Basil Rakoczi Basil Rakoczi was born on 31 May 1908 in Chelsea, London. His father was a Hungarian composer and violinist, his mother hailed from County Cork and was an artist’s model. Rakoczi attended Brighton School of Art before studying at the Académie de la Grande Chaumiere, Paris, and later worked under the artist, Ossip Zadkine (1888-1967).

In 1935, Rakoczi founded the Society for Creative Psychology in London, where he first met Kenneth Hall. The artists were strongly influenced by psychoanalytic techniques, producing what they described as ‘Subjective’ paintings. Such works were later exhibited under the name of the White Stag Group. Deemed ‘Subjective Art’ by Rakoczi and the White Stag movement, their artistic process involved creating from the ‘Unconscious’ in a manner akin to the Surrealism of Andre Breton and Salvador Dali. Adopting a psychological approach to art, Rakoczi’s style often varied, though typically appeared as highly modernist. His more figurative works were still often abstracted by unnatural, vivid colours or by geometric shapes.
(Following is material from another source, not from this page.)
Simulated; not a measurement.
{"material": "amorphous SiO₂/largely crystalline HfO₂ with an oxide layer of 75% Sc and 25% V", "family": "dipole layers between amorphous silica and largely crystalline hafnia", "design": {"dopant": "V", "codopant": "Sc", "share": 75}, "added_cations_1e14_per_cm2": {"Sc": 5.44, "V": 1.81}, "method": "Learned potentials made this structure. NEP89 quenched the two films, and PET-MAD relaxed them, and then, with every mass set to 25 u, melted the middle of the stack at 5000 K, held it at 3200 K for 4.5 ps, cooled it to 1400 K in 9 ps and then to 100 K, and relaxed it. r²SCAN at 500 eV (PAW, Γ point, dipole correction) then relaxed it for up to 12 steps, towards 0.12 eV/Å. Atoms tagged 0 stayed where the potentials put them, and those tagged 2 moved as one body. The undoped stacks' and crystalline oxides' values were calculated beforehand in the DFT code, with the same PAW files. A threshold shift is the vacuum step of a blank, which is the same stack with a layer of HfO₂, less this stack's.", "check_against_measurements": "This method missed its check: for six elements, differences between mean shifts were 0.32 V off, where 0.25 was allowed and predicting no change gives 0.44. That supports a large change's direction, and not its size. The other quantities are unchecked. Measured with Sc alone, in other stacks: −0.05 V for a whole film of its oxide, with fixed charge taken out (Adachi et al., ECS Transactions 11(4), 157, 2007). No measured shift was compared for V.", "limits": "There is no silicon channel, gate metal or fixed charge, and the layer was put at the interface by hand. The potentials have no explicit long-range electrostatics. PET-MAD's energies favour large dipoles more than r²SCAN's do, so it probably exaggerates differences between layers. The slab's free faces can set its gap. The melt's height is fixed by an assumed volume for each oxide, which the added thickness mostly repeats.", "note": "This is one small glass. Its step scatters from glass to glass by 0.6 to 1.2 V, depending on the layer, so only the mean of many is a prediction. A state's shares are as the DFT code divides it among the atoms, and another division would give other shares.", "zero_of_the_shifts": "The blank only adds HfO₂ to HfO₂, which should shift nothing, yet its vacuum step lies 0.26 ± 0.05 V from that of the stack with no layer, for an unknown cause. So the zero of these shifts is unsure by about that much, and those from the blank were mostly more negative than the measured ones. This layer's mean shift is negative from the blank and positive from the stack with no layer, so the calculation doesn't show which way it moves a threshold.", "threshold_shift_of_all_cells_V": {"mean": -0.195, "standard_error": 0.083, "cells": 126, "mean_from_the_stack_with_no_layer": 0.074}, "r2SCAN": {"vacuum_step_hafnia_less_silica_eV": -3.164, "slab_gap_eV": 1.182, "highest_filled_state_shares": {"O": 0.93, "Si": 0.02, "Hf": 0.0, "V": 0.0, "Sc": 0.05}, "lowest_empty_state_shares": {"O": 0.21, "Si": 0.0, "Hf": 0.02, "V": 0.76, "Sc": 0.01}, "threshold_shift_V": 2.397, "largest_force_left_eV_per_angstrom": 0.101, "dopants": {"Sc": {"effective_coordination_number": 4.3, "oxygen_bond_angstrom": 2.039, "share_of_its_oxygens_on_Si": 0.6, "share_of_its_oxygens_on_Hf": 0.35}, "V": {"effective_coordination_number": 3.6, "oxygen_bond_angstrom": 1.719, "share_of_its_oxygens_on_Si": 0.11, "share_of_its_oxygens_on_Hf": 0.67}}, "Si_O_Si_bridges": 41, "oxygens_on_one_Si": 14, "O_O_bonds": 0}, "structure_from_the_learned_potentials": {"cell_angstrom": [10.5, 10.5, 29.0], "elements": "O Si Si O O Si Si O O Si O O O O O O Si Si O O O O O Si O O O O O Si O O Si Si Si O O O O O Si O Si O O Si O Si O O O O O O Si Si Si O Si O Si O O O O O Si Si Si O O O O O Hf O O O O O Hf O Hf O Hf O O O O Hf O O O O O Hf O Hf Hf O Hf O O Hf Hf O O O O Hf O O Hf O O Hf Hf O Hf Hf O Hf Hf O O O Hf O O O O Hf O Hf O O Hf Hf O O O O O O V O O Sc O O Sc O Sc Sc O O V O O Sc O O O O Sc O", "tags": "1000100101101101111100110000111110100111001011001001100111001011001001112222122121212212112222211222212112121122122112121111112121122112221111111111111111111111111111", "positions_angstrom": [[1.087, 5.726, 10.13], [0.858, 0.258, 6.564], [0.683, 7.931, 6.216], [0.767, 7.976, 7.846], [8.299, 3.078, 13.481], [5.648, 7.048, 6.47], [1.409, 3.101, 6.629], [4.795, 5.772, 12.698], [6.904, 7.275, 5.418], [4.332, 1.702, 11.485], [1.756, 9.691, 14.964], [8.52, 2.298, 8.091], [5.442, 0.495, 11.625], [5.681, 8.089, 16.258], [2.857, 6.079, 7.936], [4.935, 3.205, 11.808], [4.245, 4.265, 12.881], [6.632, 0.087, 10.596], [9.031, 7.599, 11.277], [2.134, 8.913, 9.989], [10.346, 3.455, 6.37], [1.143, 9.414, 5.682], [4.519, 3.603, 14.344], [9.338, 9.207, 11.252], [4.306, 6.373, 5.814], [8.108, 4.556, 6.87], [7.948, 8.412, 7.503], [8.141, 2.042, 5.618], [7.96, 10.072, 11.334], [7.752, 2.67, 9.475], [8.156, 5.208, 11.811], [3.444, 6.648, 10.344], [5.334, 7.234, 12.262], [8.178, 8.204, 5.882], [5.744, 8.933, 14.802], [1.36, 10.481, 8.086], [1.685, 6.778, 5.688], [1.277, 2.36, 10.762], [6.267, 9.454, 9.483], [10.208, 9.567, 12.547], [8.206, 0.493, 6.172], [6.148, 6.028, 7.618], [8.842, 3.769, 12.136], [6.993, 0.261, 7.266], [3.191, 9.269, 17.249], [2.867, 7.974, 11.08], [1.627, 2.932, 8.216], [8.802, 3.104, 6.695], [10.07, 9.471, 9.81], [5.395, 8.51, 7.2], [6.852, 3.969, 9.121], [8.694, 2.901, 10.761], [4.258, 8.392, 11.812], [9.749, 0.4, 6.686], [2.838, 5.842, 6.342], [2.367, 2.72, 9.664], [7.953, 6.472, 10.836], [6.471, 7.066, 11.129], [6.639, 9.308, 7.935], [1.596, 1.596, 5.996], [3.028, 10.032, 15.824], [2.412, 4.269, 6.056], [5.922, 7.88, 13.626], [6.793, 1.445, 9.774], [9.667, 7.594, 5.692], [8.064, 9.692, 5.177], [2.554, 5.616, 9.466], [0.899, 9.18, 8.937], [7.376, 5.182, 8.187], [8.191, 6.11, 9.258], [10.422, 4.045, 12.462], [3.162, 4.148, 9.743], [4.559, 6.565, 22.012], [4.228, 8.315, 23.823], [3.08, 10.065, 23.397], [7.037, 4.815, 23.776], [5.919, 4.885, 20.175], [9.482, 8.318, 23.82], [7.08, 10.068, 21.817], [0.697, 4.719, 20.126], [0.416, 1.315, 22.29], [8.588, 6.436, 17.963], [5.673, 4.814, 22.298], [3.184, 8.431, 19.75], [3.083, 3.065, 23.394], [1.785, 4.82, 23.773], [0.616, 6.473, 18.303], [7.086, 6.559, 21.815], [3.453, 3.268, 18.049], [7.04, 9.996, 19.716], [4.556, 3.065, 22.004], [4.554, 10.068, 22.012], [9.807, 6.569, 22.007], [1.784, 1.315, 23.763], [9.481, 4.82, 23.823], [1.896, 10.034, 19.664], [0.656, 8.286, 20.098], [8.336, 6.566, 23.4], [5.671, 1.317, 22.302], [9.479, 1.311, 23.818], [8.334, 3.066, 23.405], [5.87, 8.245, 20.08], [1.831, 3.069, 21.81], [2.079, 3.005, 19.629], [4.588, 4.84, 18.584], [7.086, 3.066, 21.819], [5.66, 10.141, 18.201], [9.807, 3.069, 22.015], [0.666, 1.312, 20.113], [10.043, 1.382, 18.07], [9.8, 10.065, 22.002], [7.04, 8.315, 23.769], [9.924, 4.707, 18.462], [1.831, 10.062, 21.81], [1.835, 6.565, 21.81], [7.2, 3.201, 19.738], [7.377, 6.612, 19.742], [4.225, 1.32, 23.823], [4.612, 8.234, 18.243], [3.083, 6.564, 23.398], [3.2, 4.798, 20.03], [4.655, 1.579, 17.838], [2.068, 6.581, 19.7], [6.081, 6.512, 18.101], [0.757, 3.058, 18.114], [6.96, 9.958, 14.807], [0.422, 4.819, 22.296], [8.196, 8.745, 16.955], [1.787, 8.317, 23.767], [5.884, 1.533, 16.214], [8.431, 8.366, 19.664], [8.334, 10.065, 23.399], [7.037, 1.32, 23.778], [9.969, 8.194, 18.16], [3.178, 1.098, 19.342], [4.227, 4.811, 23.817], [0.42, 8.319, 22.292], [5.669, 8.316, 22.298], [9.99, 4.704, 16.298], [1.996, 5.857, 15.84], [8.789, 2.936, 18.581], [6.201, 1.378, 20.166], [8.346, 0.384, 18.556], [3.319, 1.126, 16.221], [0.444, 6.14, 15.652], [3.616, 1.671, 10.02], [0.226, 6.428, 13.943], [7.485, 0.318, 16.461], [4.348, 9.802, 14.819], [0.506, 10.022, 18.127], [1.518, 2.549, 12.708], [0.717, 2.219, 14.417], [4.57, 1.706, 14.618], [1.097, 5.639, 12.119], [1.825, 7.633, 12.296], [5.921, 3.239, 18.213], [7.35, 7.222, 16.719], [2.607, 4.353, 12.665], [8.463, 4.925, 19.965], [9.624, 2.988, 14.963], [0.035, 7.788, 16.171], [9.176, 1.418, 16.261], [3.506, 6.5, 18.161], [3.376, 1.469, 12.81], [0.694, 8.519, 13.819], [7.72, 6.471, 15.395]]}, "structure_after_r2SCAN": {"cell_angstrom": [10.5, 10.5, 29.0], "elements": "O Si Si O O Si Si O O Si O O O O O O Si Si O O O O O Si O O O O O Si O O Si Si Si O O O O O Si O Si O O Si O Si O O O O O O Si Si Si O Si O Si O O O O O Si Si Si O O O O O Hf O O O O O Hf O Hf O Hf O O O O Hf O O O O O Hf O Hf Hf O Hf O O Hf Hf O O O O Hf O O Hf O O Hf Hf O Hf Hf O Hf Hf O O O Hf O O O O Hf O Hf O O Hf Hf O O O O O O V O O Sc O O Sc O Sc Sc O O V O O Sc O O O O Sc O", "tags": "1000100101101101111100110000111110100111001011001001100111001011001001112222122121212212112222211222212112121122122112121111112121122112221111111111111111111111111111", "positions_angstrom": [[1.103, 5.649, 10.121], [0.858, 0.258, 6.564], [0.683, 7.931, 6.216], [0.767, 7.976, 7.846], [8.205, 3.042, 13.364], [5.648, 7.048, 6.47], [1.409, 3.101, 6.629], [4.866, 5.788, 12.644], [6.904, 7.275, 5.418], [4.37, 1.716, 11.381], [1.835, 9.897, 14.659], [8.52, 2.298, 8.091], [5.482, 0.522, 11.639], [5.839, 8.228, 15.918], [2.857, 6.079, 7.936], [4.998, 3.21, 11.704], [4.334, 4.272, 12.805], [6.661, 0.102, 10.587], [9.009, 7.627, 11.24], [2.127, 8.892, 9.989], [10.346, 3.455, 6.37], [1.143, 9.414, 5.682], [4.742, 3.597, 14.226], [9.342, 9.22, 11.225], [4.306, 6.373, 5.814], [8.108, 4.556, 6.87], [7.948, 8.412, 7.503], [8.141, 2.042, 5.618], [7.981, 10.1, 11.335], [7.769, 2.684, 9.457], [8.25, 5.23, 11.758], [3.444, 6.601, 10.339], [5.401, 7.209, 12.084], [8.178, 8.204, 5.882], [5.85, 9.032, 14.44], [1.36, 10.481, 8.086], [1.685, 6.778, 5.688], [1.346, 2.392, 10.784], [6.283, 9.469, 9.491], [10.229, 9.583, 12.505], [8.206, 0.493, 6.172], [6.148, 6.028, 7.618], [8.847, 3.757, 12.077], [6.993, 0.261, 7.266], [3.307, 9.388, 16.871], [2.89, 7.946, 11.043], [1.627, 2.932, 8.216], [8.802, 3.104, 6.695], [10.068, 9.492, 9.794], [5.395, 8.51, 7.2], [6.852, 3.969, 9.121], [8.777, 2.921, 10.692], [4.306, 8.376, 11.714], [9.749, 0.4, 6.686], [2.838, 5.842, 6.342], [2.392, 2.711, 9.634], [8.006, 6.463, 10.75], [6.471, 6.957, 10.911], [6.639, 9.308, 7.935], [1.596, 1.596, 5.996], [3.162, 10.175, 15.446], [2.412, 4.269, 6.056], [6.147, 7.927, 13.339], [6.8, 1.477, 9.798], [9.667, 7.594, 5.692], [8.064, 9.692, 5.177], [2.571, 5.574, 9.441], [0.899, 9.18, 8.937], [7.376, 5.182, 8.187], [8.288, 6.077, 9.197], [10.408, 3.984, 12.589], [3.211, 4.122, 9.708], [4.647, 6.694, 21.669], [4.317, 8.443, 23.48], [3.168, 10.193, 23.054], [7.126, 4.944, 23.434], [5.976, 5.028, 19.84], [9.57, 8.446, 23.478], [7.168, 10.197, 21.475], [0.784, 4.867, 19.813], [0.505, 1.444, 21.948], [8.664, 6.562, 17.631], [5.761, 4.943, 21.956], [3.262, 8.562, 19.395], [3.171, 3.193, 23.052], [1.874, 4.949, 23.43], [0.691, 6.578, 17.94], [7.174, 6.688, 21.473], [3.553, 3.369, 17.73], [7.118, 10.122, 19.369], [4.644, 3.194, 21.661], [4.643, 10.196, 21.67], [9.896, 6.697, 21.665], [1.872, 1.444, 23.42], [9.569, 4.949, 23.481], [1.988, 10.163, 19.324], [0.734, 8.4, 19.754], [8.424, 6.694, 23.058], [5.759, 1.446, 21.959], [9.567, 1.439, 23.476], [8.423, 3.195, 23.063], [5.945, 8.363, 19.754], [1.919, 3.198, 21.468], [2.188, 3.11, 19.289], [4.659, 4.967, 18.23], [7.175, 3.194, 21.476], [5.747, 10.244, 17.874], [9.895, 3.198, 21.672], [0.768, 1.427, 19.795], [10.147, 1.499, 17.734], [9.889, 10.194, 21.659], [7.128, 8.443, 23.426], [9.997, 4.801, 18.19], [1.919, 10.191, 21.467], [1.923, 6.693, 21.468], [7.265, 3.341, 19.398], [7.438, 6.753, 19.395], [4.314, 1.448, 23.48], [4.69, 8.365, 17.879], [3.171, 6.693, 23.056], [3.276, 4.924, 19.682], [4.783, 1.707, 17.482], [2.148, 6.705, 19.346], [6.159, 6.642, 17.744], [0.856, 3.183, 17.814], [6.937, 10.203, 14.419], [0.51, 4.948, 21.953], [8.326, 8.857, 16.575], [1.876, 8.446, 23.425], [6.127, 1.668, 15.999], [8.498, 8.49, 19.314], [8.422, 10.193, 23.056], [7.125, 1.448, 23.435], [10.057, 8.338, 17.816], [3.268, 1.212, 19.006], [4.316, 4.939, 23.475], [0.509, 8.447, 21.95], [5.757, 8.445, 21.956], [10.054, 4.793, 16.083], [2.108, 5.892, 15.569], [8.908, 3.017, 18.362], [6.279, 1.513, 19.816], [8.47, 0.462, 18.238], [3.603, 1.224, 15.838], [0.552, 6.212, 15.499], [3.645, 1.639, 9.936], [0.216, 6.419, 13.826], [7.648, 0.394, 16.124], [4.415, 9.796, 14.428], [0.611, 10.142, 17.791], [1.64, 2.503, 12.734], [0.836, 2.251, 14.445], [5.058, 1.696, 14.25], [1.143, 5.585, 12.086], [1.878, 7.579, 12.274], [6.026, 3.414, 17.865], [7.458, 7.32, 16.381], [2.69, 4.342, 12.652], [8.514, 5.062, 19.636], [9.734, 3.15, 14.687], [0.213, 7.954, 15.869], [9.249, 1.567, 15.99], [3.578, 6.629, 17.829], [3.46, 1.504, 12.735], [0.752, 8.556, 13.741], [7.851, 6.545, 15.078]]}, "run_times": ["melt and quench of 2 cells with the learned potential PET-MAD, 64 runs (166 atoms): 2,687 to 6,491 s each on 4 vCPUs (AMD EPYC, Intel Xeon).", "r²SCAN relaxation, 128 runs (166 atoms): 112 to 1,077 s each on 16 vCPUs (AMD EPYC, Intel Xeon).", "HSE06 single point, 4 runs (166 atoms): 555 to 1,062 s each on 16 vCPUs (AMD EPYC, Intel Xeon)."]}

In 1939, Rakoczi and Hall moved to the West of Ireland staying in Delphi, County Mayo. Moving to Dublin in 1940, they revived the Society for Creative Psychology and continued to exhibit under the White Stag Group. Whilst in Dublin, they encountered contemporary Irish artists such as Evie Hone and Mainie Jellet. By 1943 around ten exhibitions of twentieth-century art had been held at the White Stag Gallery in Dublin. Rakoczi’s work was included in the Irish Exhibition of Living Art, and exhibited in the Royal Hibernian Academy, Molton Gallery and Archer Gallery in London. His work has been shown in France, Holland, Monaco, and Australia.

Rakoczi left Ireland in 1946, returning to London before settling in Paris, though he continued to exhibit in Dublin during that time.